■ **Work instructions**: Somewhere below is a line with "K2CdSe2O6; R-3m; +1%" and, later, a line with "rhombohedral ScTiLa2O6; R-3, #148;"; repeat those two lines and all the lines between them, exactly as they are.

■ **Provided information**:
* * *
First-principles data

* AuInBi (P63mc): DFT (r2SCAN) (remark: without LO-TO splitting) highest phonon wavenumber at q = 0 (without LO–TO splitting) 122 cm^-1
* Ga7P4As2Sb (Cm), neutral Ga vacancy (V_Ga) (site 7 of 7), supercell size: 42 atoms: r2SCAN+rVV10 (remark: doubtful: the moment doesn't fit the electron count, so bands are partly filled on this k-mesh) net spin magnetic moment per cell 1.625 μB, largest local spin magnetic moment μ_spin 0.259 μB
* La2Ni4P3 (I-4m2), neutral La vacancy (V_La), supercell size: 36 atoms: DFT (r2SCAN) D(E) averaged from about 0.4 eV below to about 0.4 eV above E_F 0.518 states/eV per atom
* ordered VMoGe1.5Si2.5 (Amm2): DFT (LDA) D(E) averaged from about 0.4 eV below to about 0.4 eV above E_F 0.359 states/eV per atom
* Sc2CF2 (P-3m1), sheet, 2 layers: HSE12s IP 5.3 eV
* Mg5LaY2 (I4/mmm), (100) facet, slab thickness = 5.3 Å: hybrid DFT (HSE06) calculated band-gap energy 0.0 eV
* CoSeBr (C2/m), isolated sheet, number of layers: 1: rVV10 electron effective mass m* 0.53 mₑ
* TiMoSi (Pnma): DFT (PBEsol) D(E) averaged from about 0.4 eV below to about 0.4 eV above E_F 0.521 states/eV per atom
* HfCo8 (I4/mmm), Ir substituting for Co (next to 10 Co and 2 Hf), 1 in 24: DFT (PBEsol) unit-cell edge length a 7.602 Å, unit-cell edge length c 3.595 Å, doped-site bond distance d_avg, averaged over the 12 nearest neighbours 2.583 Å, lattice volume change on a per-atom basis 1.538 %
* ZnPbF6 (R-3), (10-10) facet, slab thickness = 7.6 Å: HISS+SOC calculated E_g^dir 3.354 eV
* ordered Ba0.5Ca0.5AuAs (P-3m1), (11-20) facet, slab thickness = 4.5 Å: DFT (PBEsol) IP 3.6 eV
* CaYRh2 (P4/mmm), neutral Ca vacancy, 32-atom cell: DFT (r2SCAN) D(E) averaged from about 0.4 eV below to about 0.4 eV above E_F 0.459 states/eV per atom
* * *
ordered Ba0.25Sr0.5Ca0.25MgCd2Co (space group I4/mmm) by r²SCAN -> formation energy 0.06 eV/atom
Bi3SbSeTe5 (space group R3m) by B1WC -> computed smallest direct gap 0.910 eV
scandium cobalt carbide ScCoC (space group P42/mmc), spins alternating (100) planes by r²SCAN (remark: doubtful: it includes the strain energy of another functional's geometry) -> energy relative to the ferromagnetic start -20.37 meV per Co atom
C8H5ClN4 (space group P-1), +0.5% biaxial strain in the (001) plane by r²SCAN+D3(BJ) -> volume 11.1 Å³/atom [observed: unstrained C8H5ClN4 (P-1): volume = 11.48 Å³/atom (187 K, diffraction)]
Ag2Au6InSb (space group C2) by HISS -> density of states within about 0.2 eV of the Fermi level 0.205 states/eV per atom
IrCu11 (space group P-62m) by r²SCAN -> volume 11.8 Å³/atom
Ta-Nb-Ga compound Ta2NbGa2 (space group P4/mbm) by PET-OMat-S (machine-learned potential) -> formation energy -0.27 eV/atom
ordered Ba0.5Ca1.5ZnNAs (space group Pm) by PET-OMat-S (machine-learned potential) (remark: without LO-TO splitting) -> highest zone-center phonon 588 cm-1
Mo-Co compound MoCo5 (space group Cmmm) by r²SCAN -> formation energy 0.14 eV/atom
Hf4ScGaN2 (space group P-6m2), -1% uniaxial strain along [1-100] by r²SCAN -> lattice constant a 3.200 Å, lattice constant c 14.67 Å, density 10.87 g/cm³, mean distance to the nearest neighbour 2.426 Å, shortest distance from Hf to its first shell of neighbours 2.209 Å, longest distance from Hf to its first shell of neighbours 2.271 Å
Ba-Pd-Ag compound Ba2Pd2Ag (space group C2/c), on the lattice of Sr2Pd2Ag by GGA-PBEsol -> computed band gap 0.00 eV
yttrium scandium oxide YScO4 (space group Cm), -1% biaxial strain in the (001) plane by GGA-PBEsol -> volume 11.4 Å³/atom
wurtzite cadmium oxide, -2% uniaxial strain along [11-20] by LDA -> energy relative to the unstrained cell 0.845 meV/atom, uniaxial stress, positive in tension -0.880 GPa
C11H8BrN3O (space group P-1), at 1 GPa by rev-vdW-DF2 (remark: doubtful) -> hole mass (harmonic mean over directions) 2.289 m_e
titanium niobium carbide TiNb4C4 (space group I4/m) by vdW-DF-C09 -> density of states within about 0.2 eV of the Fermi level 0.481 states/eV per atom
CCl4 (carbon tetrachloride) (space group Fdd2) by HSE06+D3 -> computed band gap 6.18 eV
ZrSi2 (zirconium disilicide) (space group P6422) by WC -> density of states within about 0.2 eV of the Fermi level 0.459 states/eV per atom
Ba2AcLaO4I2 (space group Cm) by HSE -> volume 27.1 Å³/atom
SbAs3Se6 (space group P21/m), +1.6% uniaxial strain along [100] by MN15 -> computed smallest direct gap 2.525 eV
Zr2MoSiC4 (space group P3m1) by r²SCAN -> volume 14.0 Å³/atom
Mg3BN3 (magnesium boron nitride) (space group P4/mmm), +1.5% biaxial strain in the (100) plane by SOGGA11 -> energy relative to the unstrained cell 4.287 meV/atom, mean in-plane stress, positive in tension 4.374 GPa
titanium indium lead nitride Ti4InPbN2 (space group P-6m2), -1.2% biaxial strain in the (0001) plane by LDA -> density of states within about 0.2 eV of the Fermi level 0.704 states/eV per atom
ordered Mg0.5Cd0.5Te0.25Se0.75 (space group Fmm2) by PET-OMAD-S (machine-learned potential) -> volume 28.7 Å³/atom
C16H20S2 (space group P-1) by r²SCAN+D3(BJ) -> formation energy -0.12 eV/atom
* * *
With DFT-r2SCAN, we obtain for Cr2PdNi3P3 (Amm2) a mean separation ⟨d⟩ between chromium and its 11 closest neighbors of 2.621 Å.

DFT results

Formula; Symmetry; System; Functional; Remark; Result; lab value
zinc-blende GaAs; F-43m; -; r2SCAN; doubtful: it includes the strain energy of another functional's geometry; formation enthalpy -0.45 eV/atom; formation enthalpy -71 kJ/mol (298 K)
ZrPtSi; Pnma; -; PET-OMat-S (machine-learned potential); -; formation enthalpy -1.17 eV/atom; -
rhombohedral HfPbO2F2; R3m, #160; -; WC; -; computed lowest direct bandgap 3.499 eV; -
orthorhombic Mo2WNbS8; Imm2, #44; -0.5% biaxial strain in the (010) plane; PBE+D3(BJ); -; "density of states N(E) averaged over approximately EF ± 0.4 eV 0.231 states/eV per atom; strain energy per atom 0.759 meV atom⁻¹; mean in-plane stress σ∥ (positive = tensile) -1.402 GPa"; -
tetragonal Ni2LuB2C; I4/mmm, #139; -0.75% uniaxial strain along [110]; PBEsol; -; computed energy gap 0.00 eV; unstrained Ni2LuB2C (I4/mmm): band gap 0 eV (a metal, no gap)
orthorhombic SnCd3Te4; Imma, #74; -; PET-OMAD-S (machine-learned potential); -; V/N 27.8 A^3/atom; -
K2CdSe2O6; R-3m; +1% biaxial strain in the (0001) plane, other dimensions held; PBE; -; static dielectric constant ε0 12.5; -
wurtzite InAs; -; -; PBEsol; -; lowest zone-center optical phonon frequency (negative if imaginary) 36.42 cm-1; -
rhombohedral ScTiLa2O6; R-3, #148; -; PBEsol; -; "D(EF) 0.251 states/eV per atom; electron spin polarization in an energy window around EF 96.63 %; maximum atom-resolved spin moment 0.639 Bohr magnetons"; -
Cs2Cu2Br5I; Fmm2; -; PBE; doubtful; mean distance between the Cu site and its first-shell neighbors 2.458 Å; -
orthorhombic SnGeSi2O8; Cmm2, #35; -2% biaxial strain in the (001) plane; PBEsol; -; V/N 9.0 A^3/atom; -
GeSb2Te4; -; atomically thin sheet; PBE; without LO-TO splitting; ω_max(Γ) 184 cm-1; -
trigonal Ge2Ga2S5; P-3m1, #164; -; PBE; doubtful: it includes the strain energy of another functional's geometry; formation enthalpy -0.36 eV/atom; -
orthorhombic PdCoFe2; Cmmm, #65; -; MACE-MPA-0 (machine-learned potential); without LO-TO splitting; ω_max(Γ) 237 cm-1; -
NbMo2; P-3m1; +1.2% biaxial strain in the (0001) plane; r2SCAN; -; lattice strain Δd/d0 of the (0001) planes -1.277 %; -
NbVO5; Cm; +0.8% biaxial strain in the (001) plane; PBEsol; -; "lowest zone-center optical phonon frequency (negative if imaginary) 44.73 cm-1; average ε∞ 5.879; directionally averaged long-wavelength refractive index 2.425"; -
* * *
■ **Solved problem**:
K2CdSe2O6; R-3m; +1% biaxial strain in the (0001) plane, other dimensions held; PBE; -; static dielectric constant ε0 12.5; -
wurtzite InAs; -; -; PBEsol; -; lowest zone-center optical phonon frequency (negative if imaginary) 36.42 cm-1; -
rhombohedral ScTiLa2O6; R-3, #148; -; PBEsol; -; "D(EF) 0.251 states/eV per atom; electron spin polarization in an energy window around EF 96.63 %; maximum atom-resolved spin moment 0.639 Bohr magnetons"; -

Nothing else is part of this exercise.